The glmnet
package uses a range of LASSO
tuning parameters lambda
scaled from the maximal lambda_max
under which no predictors are selected. I want to find out how glmnet
computes this lambda_max
value. For example, in a trivial dataset:
set.seed(1)
library("glmnet")
x <- matrix(rnorm(100*20),100,20)
y <- rnorm(100)
fitGLM <- glmnet(x,y)
max(fitGLM$lambda)
# 0.1975946
The package vignette (http://www.jstatsoft.org/v33/i01/paper) describes in section 2.5 that it computes this value as follows:
sx <- as.matrix(scale(x))
sy <- as.vector(scale(y))
max(abs(colSums(sx*sy)))/100
# 0.1865232
Which clearly is close but not the same value. So, what causes this difference? And in a related question, how could I compute lambda_max
for a logistic regression?
To get the same result you need to standardize the variables using a standard deviation with n
instead of n-1
denominator.
mysd <- function(y) sqrt(sum((y-mean(y))^2)/length(y))

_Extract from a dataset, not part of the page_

0.257], [-1.259, 2.18, 0.257], [-2.518, 4.361, 0.257], [-3.777, -2.18, 0.257], [-5.036, 0.0, 0.257], [-1.259, 6.541, 0.257], [-2.518, 0.0, 1.799], [-3.777, 2.18, 1.799], [-1.259, 2.18, 1.799], [-2.518, 4.361, 1.799], [-3.777, -2.18, 1.799], [-5.036, 0.0, 1.799], [-1.259, 6.541, 1.799], [-1.259, 0.727, 2.313], [-2.518, 2.907, 2.313], [-5.036, -1.454, 2.313], [-1.259, 5.088, 2.313], [-2.518, -1.454, 2.313], [-3.777, 0.727, 2.313], [-5.036, 2.907, 2.313], [-1.259, 0.73, 3.854], [-2.518, 2.908, 3.855], [-5.036, -1.452, 3.855], [-1.258, 5.088, 3.854], [-2.517, -1.453, 3.854], [-3.777, 0.728, 3.854], [-5.036, 2.909, 3.855], [-1.259, 3.635, 4.367], [-1.257, -0.725, 4.365], [-2.518, 1.455, 4.368], [-3.776, -0.726, 4.367], [-5.035, 1.454, 4.369], [-3.776, 3.635, 4.369], [-5.035, -2.906, 4.369], [-5.033, 1.454, 5.911], [-3.776, 3.635, 5.911], [-1.258, -0.725, 5.908], [-1.26, 3.634, 5.909], [-5.037, -2.906, 5.911], [-3.777, -0.726, 5.909], [-2.517, 1.455, 5.91], [0.002, -0.0, 6.422], [-1.258, 2.181, 6.426], [-3.776, 2.182, 6.424], [-2.517, 4.362, 6.423], [-5.035, -0.001, 6.423], [-3.777, -2.18, 6.423], [-2.517, 0.0, 6.422], [0.001, 0.0, 7.97], [-1.26, 2.181, 7.973], [-3.775, 2.182, 7.972], [-2.515, 4.362, 7.971], [-3.776, -2.179, 7.97], [-5.034, 0.0, 7.97], [-2.518, 0.001, 7.97], [-5.035, 2.908, 8.473], [-2.517, 2.91, 8.476], [-1.256, 5.088, 8.474], [-1.258, 0.726, 8.471], [-5.036, -1.453, 8.474], [-2.516, -1.453, 8.471], [-3.776, 0.728, 8.473], [-5.035, 2.906, 9.835], [-5.035, -1.452, 9.837], [-2.518, 2.906, 9.838], [-1.264, 0.725, 9.834], [-1.258, 5.088, 9.835], [-3.772, 0.723, 9.836], [-2.519, -1.449, 9.834], [-1.098, 1.211, 12.982], [-2.186, -1.922, 12.983], [-4.381, 0.597, 12.986], [-1.294, 3.592, 13.351], [-5.068, 2.871, 13.365], [-2.548, -0.04, 14.447], [-3.025, 2.452, 14.59], [-4.471, -1.698, 14.59], [-1.405, 5.666, 14.611], [-4.217, 0.54, 16.244], [-1.203, 1.157, 16.252], [-2.235, -1.814, 16.251], [-5.093, 2.867, 16.344], [-1.312, 3.61, 16.341], [-2.536, -0.045, 17.912], [-3.046, 2.509, 17.948], [-4.52, -1.73, 17.949], [-1.352, 5.649, 17.925], [-4.23, 0.544, 19.585], [-1.203, 1.132, 19.588], [-2.219, -1.794, 19.59], [-5.081, 2.867, 19.59], [-1.301, 3.604, 19.59], [-2.538, -0.042, 21.265], [-3.049, 2.506, 21.229], [-4.521, -1.726, 21.229], [-1.349, 5.651, 21.251], [-4.219, 0.54, 22.938], [-1.203, 1.158, 22.926], [-2.232, -1.813, 22.922], [-5.094, 2.869, 22.836], [-1.312, 3.61, 22.837]]}}], "notes_on_the_results": {"notes": ["the search could add or remove atoms at the chemical potentials given, as if from a reservoir, and the interface energy includes what that gained; had the two crystals been their only source, with pure elements left over, the same cells would give −4.26 J/m², or less if those elements reacted in turn"]}, "run_times": ["structure search with the learned potential PET-MAD (195 atoms): 1,127 s on 16 vCPUs (AMD EPYC).", "r²SCAN relaxation in our DFT code (195 atoms): 381 s on 16 vCPUs (Intel Xeon).", "r²SCAN single point in our DFT code (195 atoms): 1,529 s on 16 vCPUs (Intel Xeon)."]}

sx <- scale(x,scale=apply(x, 2, mysd))
sx <- as.matrix(sx, ncol=20, nrow=100)
sy <- as.vector(scale(y, scale=mysd(y)))
max(abs(colSums(sx*sy)))/100
## [1] 0.1758808
fitGLM <- glmnet(sx,sy)
max(fitGLM$lambda)
## [1] 0.1758808
It seems lambda_max
for a logistic regression is calculated similarly, with weights based on class proportions:
set.seed(1)
library("glmnet")
x <- matrix(rnorm(100*20),100,20)
y <- rnorm(100)
mysd <- function(y) sqrt(sum((y-mean(y))^2)/length(y))

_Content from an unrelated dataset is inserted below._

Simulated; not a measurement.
{"formula": "K4P3", "space_group": "Cmcm", "property": "Seebeck coefficient against doping and temperature", "of": {"carriers": "holes"}, "method": {"name": "Boltzmann equation at a constant relaxation time, on r²SCAN's bands with spin–orbit coupling and without rVV10", "program": "The DFT code and BoltzTraP2 26.3.1", "known_error": "In our tests on six undoped semimetals at 300 K, it had the wrong sign in four, and missed the measured coefficients by 9 to 177 μV/K. In later tests with the DFT code on ScAs and WSi₂, whose bands overlap by over 1 eV, it had the right signs, and missed their small coefficients by up to 7 μV/K. Our only test on a doped crystal whose bands overlap by over 0.1 eV in r²SCAN was Cu₃SbSe₄, which is really a semiconductor, and there it missed measured coefficients by up to 340 μV/K."}, "notes": ["Each mass is that of one parabolic band with as many holes and the same conductivity or Seebeck coefficient. Those are of the holes alone, and count the undoped crystal's own among them. The Seebeck mass is null where no such band was found.", "While one sign of carrier conducts, the coefficient depends on how the relaxation time changes with energy, and not on its length. The second set of values has scattering in proportion to the density of states, which in doped crystals missed measurements by more, nearly always falling short, and sometimes had the wrong sign. Among undoped semimetals it had the measured sign in CoSi, NbP, NbAs, TaAs and ScAs, but on r²SCAN's bands not in Fe₂VAl.", "Doping only moves the Fermi level in the static crystal's bands, which is crude at 10²¹ per cm³. Phonon drag and polarons are left out, and whether the crystal can be so doped or so heated isn't calculated."], "caution": "Some of these results are doubtful; see the notes after them.", "values": {"net_doping_per_cm3": [1e+18, 1e+19, 1e+20, 1e+21], "seebeck_coefficient_microvolt_per_K": {"300 K": [1, 1, 1, 1], "600 K": [2, 2, 2, -2], "900 K": [3, 3, 2, -7]}, "seebeck_coefficient_with_scattering_by_density_of_states_microvolt_per_K": {"300 K": [-9, -9, -10, -13], "600 K": [-8, -8, -9, -5], "900 K": [-2, -2, -3, -3]}, "seebeck_coefficient_by_axis_microvolt_per_K": {"a": {"300 K": [-4, -4, -5, -12], "600 K": [-8, -8, -10, -22], "900 K": [-11, -11, -12, -28]}, "b": {"300 K": [-26, -26, -27, -36], "600 K": [-53, -53, -54, -65], "900 K": [-72, -72, -74, -86]}, "c": {"300 K": [51, 51, 52, 55], "600 K": [88, 88, 88, 73], "900 K": [96, 96, 95, 74]}}, "conductivity_over_relaxation_time_1e18_per_ohm_m_s": {"300 K": [39, 39, 39, 39], "600 K": [38, 38, 39, 39], "900 K": [38, 38, 38, 38]}, "conductivity_over_relaxation_time_by_axis_1e18_per_ohm_m_s": {"a": {"300 K": [100, 100, 100, 92], "600 K": [99, 99, 98, 90], "900 K": [95, 95, 94, 86]}, "b": {"300 K": [2.4, 2.4, 2.3, 1.6], "600 K": [2.5, 2.5, 2.4, 1.7], "900 K": [2.6, 2.6, 2.5, 1.8]}, "c": {"300 K": [12, 12, 13, 24], "600 K": [14, 14, 15, 25], "900 K": [16, 16, 17, 25]}}, "undoped_seebeck_coefficient_microvolt_per_K": {"300 K": 1, "600 K": 2, "900 K": 3}, "undoped_seebeck_coefficient_with_scattering_by_density_of_states_microvolt_per_K": {"300 K": -9, "600 K": -8, "900 K": -2}, "undoped_seebeck_coefficient_by_axis_microvolt_per_K": {"a": {"300 K": -4, "600 K": -8, "900 K": -11}, "b": {"300 K": -26, "600 K": -53, "900 K": -72}, "c": {"300 K": 51, "600 K": 88, "900 K": 96}}, "undoped_conductivity_over_relaxation_time_1e18_per_ohm_m_s": {"300 K": 39, "600 K": 38, "900 K": 38}, "undoped_conductivity_over_relaxation_time_by_axis_1e18_per_ohm_m_s": {"a": {"300 K": 100, "600 K": 99, "900 K": 95}, "b": {"300 K": 2.4, "600 K": 2.5, "900 K": 2.6}, "c": {"300 K": 12, "600 K": 14, "900 K": 16}}, "undoped_carriers_of_each_sign_per_cm3": {"300 K": 2.1e+21, "600 K": 2.1e+21, "900 K": 2.1e+21}, "fermi_level_below_the_valence_band_top_eV": {"300 K": [0.53, 0.53, 0.54, 0.62], "600 K": [0.52, 0.52, 0.53, 0.62], "900 K": [0.52, 0.52, 0.53, 0.62]}, "conductivity_mass_in_electron_masses": {"300 K": [2.7, 2.7, 2.7, 3.0], "600 K": [2.7, 2.7, 2.7, 3.0], "900 K": [2.8, 2.8, 2.8, 3.1]}, "seebeck_mass_in_electron_masses": {"300 K": [0.32, 0.32, 0.29, null], "600 K": [0.31, 0.31, 0.29, null], "900 K": [0.31, 0.31, 0.29, 0.14]}, "highest_power_factor_over_relaxation_time_1e10_W_per_m_K2_s": {"300 K": 0.0062, "600 K": 0.022, "900 K": 0.033}, "doping_at_that_power_factor_per_cm3": {"300 K": 1e+17, "600 K": 1e+17, "900 K": 1e+17}, "seebeck_coefficient_at_that_power_factor_microvolt_per_K": {"300 K": 1, "600 K": 2, "900 K": 3}, "overlap_of_these_bands_eV": 0.88}, "structure": {"cell": {"a": 4.96, "b": 11.22, "c": 14.744}, "sites": [["K", "4a", 0, 0, 0], ["K", "4c", 0, 0.0191, 0.25], ["K", "8f", 0, 0.3077, 0.1102], ["P", "4c", 0, 0.7151, 0.25], ["P", "8f", 0, 0.385, 0.6234]], "relaxed_in": "r²SCAN+rVV10", "starting_structure": "a measured one from the Crystallography Open Database"}, "ground_state": {"method": "r²SCAN+rVV10", "program": "dft", "energy_above_hull_meV_per_atom": 6, "magnetic_order": "none"}, "notes_on_the_results": {"notes": ["The undoped crystal's own electrons and holes change the coefficient by 10 μV/K or more up to 10²¹ per cm³ at 300 K, up to 10²¹ at 600 K and up to 10²¹ at 900 K, and the second set's often at heavier doping and lower temperature too. Those values, of which some even have their sign reversed, hang on the overlap, and on giving electrons and holes the same relaxation time. r²SCAN can close a real gap. HSE06 gives these bands no gap.", "The bands have an overlap of 0.88 eV, against an overlap of 0.88 eV without spin–orbit coupling. A narrow gap or an overlap can change much with the method, and these results with it.", "Within 0.3 eV of their top, the valence bands have maxima at the zone-boundary point k = (0, 1, 0.5) (one valley). Here k is in the reciprocal axes of the conventional cell. Valleys with a barrier of under 15 meV between them count as one.", "BoltzTraP2 interpolated the bands from 522 k-points that symmetry leaves distinct, and misses further points in and around the overlap by about 1 meV.", "If the real crystal has a gap, even HSE06 may leave it too narrow or closed, since the structure was relaxed without one, which can move the bonds that set it.", "The undoped values hang on the overlap, and the coefficient above all on the assumption that electrons and holes have the same relaxation time. At 300, 600 and 900 K the two sets disagree even in its sign, so the bands alone don't settle it.", "The values without an axis are for grains of all orientations side by side. It can conduct under 5% as well along b as it does at best, so the coefficient there is of little use, and a few carriers of the other sign can set it.", "The highest power factor is sought among the dopings of 10¹⁷ to 10²¹ per cm³ that give the coefficient the carriers' own sign, and leave the Fermi level within 0.5 eV of the overlap. At 300, 600 and 900 K it is still rising at one of those limits. At 300, 600 and 900 K its coefficient is under 100 μV/K in size, so the carriers' own conduction of heat would leave a poor thermoelectric."]}, "run_times": {"this_property": ["r²SCAN single point (14 atoms, 24 k-points): 8 s on 4 vCPUs (AMD EPYC).", "r²SCAN single point (14 atoms, 240 k-points): 10 s on 16 vCPUs (AMD EPYC).", "r²SCAN single point with band energies (14 atoms, 120 k-points, bands at 124 k-points): 17 s on 16 vCPUs (AMD EPYC).", "r²SCAN+SOC single point with band energies, 4 runs (14 atoms, 180 k-points): from 23 s (bands at 28 k-points) to 1.8 min (bands at 245 k-points) on 16 vCPUs (AMD EPYC), summing to 4.1 min.", "BoltzTraP2, band interpolation and Boltzmann transport (14 atoms, 12 bands, 522 irreducible k-points): 11 s on 4 vCPUs (AMD EPYC).", "BoltzTraP2, band interpolation and search for valleys (14 atoms, 12 bands, 522 irreducible k-points): 8 s on 4 vCPUs (AMD EPYC).", "Together these used 75 vCPU-minutes."]}}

sx <- scale(x, scale=apply(x, 2, mysd))
sx <- as.matrix(sx, ncol=20, nrow=100)
y_bin <- factor(ifelse(y<0, -1, 1))
prop.table(table(y_bin))
# y_bin
# -1 1
# 0.62 0.38
fitGLM_log <- glmnet(sx, y_bin, family = "binomial")
max(fitGLM_log$lambda)
# [1] 0.1214006
max(abs(colSums(sx*ifelse(y<0, -.38, .62))))/100
# [1] 0.1214006
For your second question, look to Friedman et al's paper, "Regularization paths for generalized linear models via coordinate descent". In particular, see equation (10), which is equality at equilibrium. Just check under what conditions the numerator $S(\cdot,\cdot)$ is zero for all parameters.
According to help("glmnet")
the maximal lambda value is "the smallest value for which all coefficients are zero":
sum(fitGLM$beta[, which.max(fitGLM$lambda)])
#[1] 0
sum(glmnet(x,y, lambda=max(fitGLM$lambda)*0.999)$beta)
#[1] -0.0001809804
At a quick glance the value seems to be calculated by the Fortran code called by elnet
.